What is expected
Stopping at the line that holds "Task: estimate the r²SCAN+D3(BJ)-ATM result for rhombohedral", repeat the lines below exactly, starting from the very first and including that final line.

Material for this task
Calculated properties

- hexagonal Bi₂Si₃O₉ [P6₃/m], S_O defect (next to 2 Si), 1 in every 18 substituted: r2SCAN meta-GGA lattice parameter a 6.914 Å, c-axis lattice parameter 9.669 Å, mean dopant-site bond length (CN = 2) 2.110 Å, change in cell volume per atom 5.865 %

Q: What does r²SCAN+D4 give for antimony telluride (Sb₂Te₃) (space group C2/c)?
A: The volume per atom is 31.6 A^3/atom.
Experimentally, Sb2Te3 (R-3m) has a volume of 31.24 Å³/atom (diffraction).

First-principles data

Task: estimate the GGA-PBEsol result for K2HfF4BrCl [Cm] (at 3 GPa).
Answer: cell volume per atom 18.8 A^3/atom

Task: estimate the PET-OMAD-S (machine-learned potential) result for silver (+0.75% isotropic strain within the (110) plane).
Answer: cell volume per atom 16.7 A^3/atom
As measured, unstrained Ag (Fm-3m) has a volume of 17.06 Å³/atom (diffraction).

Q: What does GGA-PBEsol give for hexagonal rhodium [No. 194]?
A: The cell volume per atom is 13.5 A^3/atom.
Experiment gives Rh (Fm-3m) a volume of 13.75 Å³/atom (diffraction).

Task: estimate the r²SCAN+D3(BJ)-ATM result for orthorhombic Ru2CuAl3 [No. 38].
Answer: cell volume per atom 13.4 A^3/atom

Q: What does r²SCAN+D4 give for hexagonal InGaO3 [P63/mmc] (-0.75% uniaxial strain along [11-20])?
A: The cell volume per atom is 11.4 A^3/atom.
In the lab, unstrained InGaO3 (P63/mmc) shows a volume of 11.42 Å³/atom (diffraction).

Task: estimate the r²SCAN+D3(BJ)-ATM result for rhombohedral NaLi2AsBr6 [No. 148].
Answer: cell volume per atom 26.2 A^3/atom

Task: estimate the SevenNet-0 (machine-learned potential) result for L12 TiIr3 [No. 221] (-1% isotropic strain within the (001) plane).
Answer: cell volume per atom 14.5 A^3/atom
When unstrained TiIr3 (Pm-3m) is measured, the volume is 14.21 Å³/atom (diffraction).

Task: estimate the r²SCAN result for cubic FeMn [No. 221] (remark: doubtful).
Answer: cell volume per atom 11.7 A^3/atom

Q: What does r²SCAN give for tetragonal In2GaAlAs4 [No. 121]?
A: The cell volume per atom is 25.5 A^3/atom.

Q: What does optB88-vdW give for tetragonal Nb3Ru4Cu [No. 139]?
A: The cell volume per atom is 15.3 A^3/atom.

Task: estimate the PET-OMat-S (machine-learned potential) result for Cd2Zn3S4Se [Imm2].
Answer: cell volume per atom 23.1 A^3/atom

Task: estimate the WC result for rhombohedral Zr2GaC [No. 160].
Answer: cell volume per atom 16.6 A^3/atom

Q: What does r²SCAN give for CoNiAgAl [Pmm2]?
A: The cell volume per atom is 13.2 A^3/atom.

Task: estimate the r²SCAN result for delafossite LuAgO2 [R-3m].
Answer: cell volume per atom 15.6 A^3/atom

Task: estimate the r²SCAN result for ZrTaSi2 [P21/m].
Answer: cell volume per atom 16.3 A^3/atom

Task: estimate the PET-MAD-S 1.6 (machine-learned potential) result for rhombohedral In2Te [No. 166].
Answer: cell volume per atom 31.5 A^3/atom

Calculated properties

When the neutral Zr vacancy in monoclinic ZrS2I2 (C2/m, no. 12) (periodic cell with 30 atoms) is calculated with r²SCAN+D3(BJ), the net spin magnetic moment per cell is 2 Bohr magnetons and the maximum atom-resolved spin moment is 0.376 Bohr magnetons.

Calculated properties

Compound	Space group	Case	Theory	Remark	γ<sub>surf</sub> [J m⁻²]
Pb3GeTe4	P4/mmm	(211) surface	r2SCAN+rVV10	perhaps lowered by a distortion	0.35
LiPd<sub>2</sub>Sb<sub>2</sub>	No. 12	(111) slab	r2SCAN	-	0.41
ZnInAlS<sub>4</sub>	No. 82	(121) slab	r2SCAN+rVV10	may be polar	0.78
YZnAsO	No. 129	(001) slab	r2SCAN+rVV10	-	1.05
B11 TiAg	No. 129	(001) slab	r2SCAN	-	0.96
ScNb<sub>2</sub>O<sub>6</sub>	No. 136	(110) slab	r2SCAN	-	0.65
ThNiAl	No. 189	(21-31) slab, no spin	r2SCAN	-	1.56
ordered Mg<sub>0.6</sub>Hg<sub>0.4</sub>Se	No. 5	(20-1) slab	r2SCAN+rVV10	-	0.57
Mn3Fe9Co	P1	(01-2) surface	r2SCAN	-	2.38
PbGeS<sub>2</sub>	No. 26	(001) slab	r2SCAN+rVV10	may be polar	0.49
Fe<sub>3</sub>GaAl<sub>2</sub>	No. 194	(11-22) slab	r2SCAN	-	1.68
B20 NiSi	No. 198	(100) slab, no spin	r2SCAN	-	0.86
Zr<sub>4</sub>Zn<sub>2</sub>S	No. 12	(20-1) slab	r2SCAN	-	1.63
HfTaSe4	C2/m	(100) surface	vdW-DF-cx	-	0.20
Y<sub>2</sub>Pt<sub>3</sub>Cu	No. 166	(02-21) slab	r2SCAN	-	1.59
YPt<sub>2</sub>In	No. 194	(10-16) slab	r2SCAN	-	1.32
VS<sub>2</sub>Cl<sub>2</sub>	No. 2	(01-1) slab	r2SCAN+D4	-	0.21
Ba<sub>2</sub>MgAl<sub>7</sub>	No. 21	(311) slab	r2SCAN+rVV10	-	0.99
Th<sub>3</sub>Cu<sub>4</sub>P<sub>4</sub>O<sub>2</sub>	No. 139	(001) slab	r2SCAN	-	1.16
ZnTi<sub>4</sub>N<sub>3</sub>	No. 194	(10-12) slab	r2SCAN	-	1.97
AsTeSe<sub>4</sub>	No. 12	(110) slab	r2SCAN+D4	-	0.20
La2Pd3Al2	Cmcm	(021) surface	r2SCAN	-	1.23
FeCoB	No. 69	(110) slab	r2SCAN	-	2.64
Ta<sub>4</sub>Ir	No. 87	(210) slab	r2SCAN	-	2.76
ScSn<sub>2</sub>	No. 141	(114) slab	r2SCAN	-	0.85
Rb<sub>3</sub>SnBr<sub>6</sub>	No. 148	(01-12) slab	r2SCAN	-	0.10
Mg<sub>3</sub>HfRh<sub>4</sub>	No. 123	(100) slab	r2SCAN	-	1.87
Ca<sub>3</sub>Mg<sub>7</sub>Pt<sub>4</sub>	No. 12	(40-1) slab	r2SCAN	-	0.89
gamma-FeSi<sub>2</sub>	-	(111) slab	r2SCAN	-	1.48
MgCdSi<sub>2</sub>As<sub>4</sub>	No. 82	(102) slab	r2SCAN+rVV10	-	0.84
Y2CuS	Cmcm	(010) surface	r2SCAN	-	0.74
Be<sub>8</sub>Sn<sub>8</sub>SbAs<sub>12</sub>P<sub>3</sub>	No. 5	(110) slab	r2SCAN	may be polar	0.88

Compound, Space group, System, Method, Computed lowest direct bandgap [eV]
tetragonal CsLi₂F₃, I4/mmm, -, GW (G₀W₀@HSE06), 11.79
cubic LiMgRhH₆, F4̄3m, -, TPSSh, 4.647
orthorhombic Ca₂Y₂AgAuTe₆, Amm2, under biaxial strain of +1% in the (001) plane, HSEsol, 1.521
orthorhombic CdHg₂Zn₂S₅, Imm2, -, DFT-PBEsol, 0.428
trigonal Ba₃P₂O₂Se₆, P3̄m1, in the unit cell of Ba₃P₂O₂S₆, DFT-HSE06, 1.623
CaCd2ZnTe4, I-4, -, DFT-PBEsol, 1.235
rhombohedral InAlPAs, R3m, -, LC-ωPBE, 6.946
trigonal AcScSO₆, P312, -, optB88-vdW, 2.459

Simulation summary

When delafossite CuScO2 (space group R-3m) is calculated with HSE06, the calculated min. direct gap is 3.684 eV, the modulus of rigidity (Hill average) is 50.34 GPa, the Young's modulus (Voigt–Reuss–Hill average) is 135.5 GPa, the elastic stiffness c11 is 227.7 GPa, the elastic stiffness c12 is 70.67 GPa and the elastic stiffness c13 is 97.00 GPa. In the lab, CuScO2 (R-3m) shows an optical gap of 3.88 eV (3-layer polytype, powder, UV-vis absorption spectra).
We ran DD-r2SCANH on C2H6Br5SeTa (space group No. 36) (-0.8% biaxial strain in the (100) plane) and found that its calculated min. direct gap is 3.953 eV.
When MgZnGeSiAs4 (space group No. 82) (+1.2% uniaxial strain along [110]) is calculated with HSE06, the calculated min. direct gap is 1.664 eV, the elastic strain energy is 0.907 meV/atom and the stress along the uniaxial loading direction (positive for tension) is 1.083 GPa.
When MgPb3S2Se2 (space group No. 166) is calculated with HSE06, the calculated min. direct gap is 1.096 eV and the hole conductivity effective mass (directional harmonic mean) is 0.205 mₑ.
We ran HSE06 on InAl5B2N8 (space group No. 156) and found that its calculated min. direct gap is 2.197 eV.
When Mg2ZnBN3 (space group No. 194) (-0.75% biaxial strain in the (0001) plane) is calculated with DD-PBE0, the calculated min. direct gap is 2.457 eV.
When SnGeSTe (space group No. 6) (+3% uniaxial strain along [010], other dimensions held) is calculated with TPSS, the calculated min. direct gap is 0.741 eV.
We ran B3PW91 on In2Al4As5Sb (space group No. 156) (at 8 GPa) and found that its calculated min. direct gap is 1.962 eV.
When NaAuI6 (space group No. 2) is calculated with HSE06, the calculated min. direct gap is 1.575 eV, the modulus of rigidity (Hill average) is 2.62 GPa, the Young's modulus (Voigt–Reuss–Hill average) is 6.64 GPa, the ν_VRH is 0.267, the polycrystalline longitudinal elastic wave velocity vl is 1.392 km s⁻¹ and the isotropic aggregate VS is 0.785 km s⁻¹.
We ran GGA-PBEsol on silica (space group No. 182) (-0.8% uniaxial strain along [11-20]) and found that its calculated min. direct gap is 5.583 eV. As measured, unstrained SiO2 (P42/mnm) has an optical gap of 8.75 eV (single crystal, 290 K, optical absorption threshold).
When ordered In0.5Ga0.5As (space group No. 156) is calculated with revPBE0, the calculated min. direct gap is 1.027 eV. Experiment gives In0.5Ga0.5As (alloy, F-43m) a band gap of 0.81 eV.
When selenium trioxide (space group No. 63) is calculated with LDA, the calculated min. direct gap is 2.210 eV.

Response
Calculated properties

- hexagonal Bi₂Si₃O₉ [P6₃/m], S_O defect (next to 2 Si), 1 in every 18 substituted: r2SCAN meta-GGA lattice parameter a 6.914 Å, c-axis lattice parameter 9.669 Å, mean dopant-site bond length (CN = 2) 2.110 Å, change in cell volume per atom 5.865 %

Q: What does r²SCAN+D4 give for antimony telluride (Sb₂Te₃) (space group C2/c)?
A: The volume per atom is 31.6 A^3/atom.
Experimentally, Sb2Te3 (R-3m) has a volume of 31.24 Å³/atom (diffraction).

First-principles data

Task: estimate the GGA-PBEsol result for K2HfF4BrCl [Cm] (at 3 GPa).
Answer: cell volume per atom 18.8 A^3/atom

Task: estimate the PET-OMAD-S (machine-learned potential) result for silver (+0.75% isotropic strain within the (110) plane).
Answer: cell volume per atom 16.7 A^3/atom
As measured, unstrained Ag (Fm-3m) has a volume of 17.06 Å³/atom (diffraction).

Q: What does GGA-PBEsol give for hexagonal rhodium [No. 194]?
A: The cell volume per atom is 13.5 A^3/atom.
Experiment gives Rh (Fm-3m) a volume of 13.75 Å³/atom (diffraction).

Task: estimate the r²SCAN+D3(BJ)-ATM result for orthorhombic Ru2CuAl3 [No. 38].
Answer: cell volume per atom 13.4 A^3/atom

Q: What does r²SCAN+D4 give for hexagonal InGaO3 [P63/mmc] (-0.75% uniaxial strain along [11-20])?
A: The cell volume per atom is 11.4 A^3/atom.
In the lab, unstrained InGaO3 (P63/mmc) shows a volume of 11.42 Å³/atom (diffraction).

Task: estimate the r²SCAN+D3(BJ)-ATM result for rhombohedral NaLi2AsBr6 [No. 148].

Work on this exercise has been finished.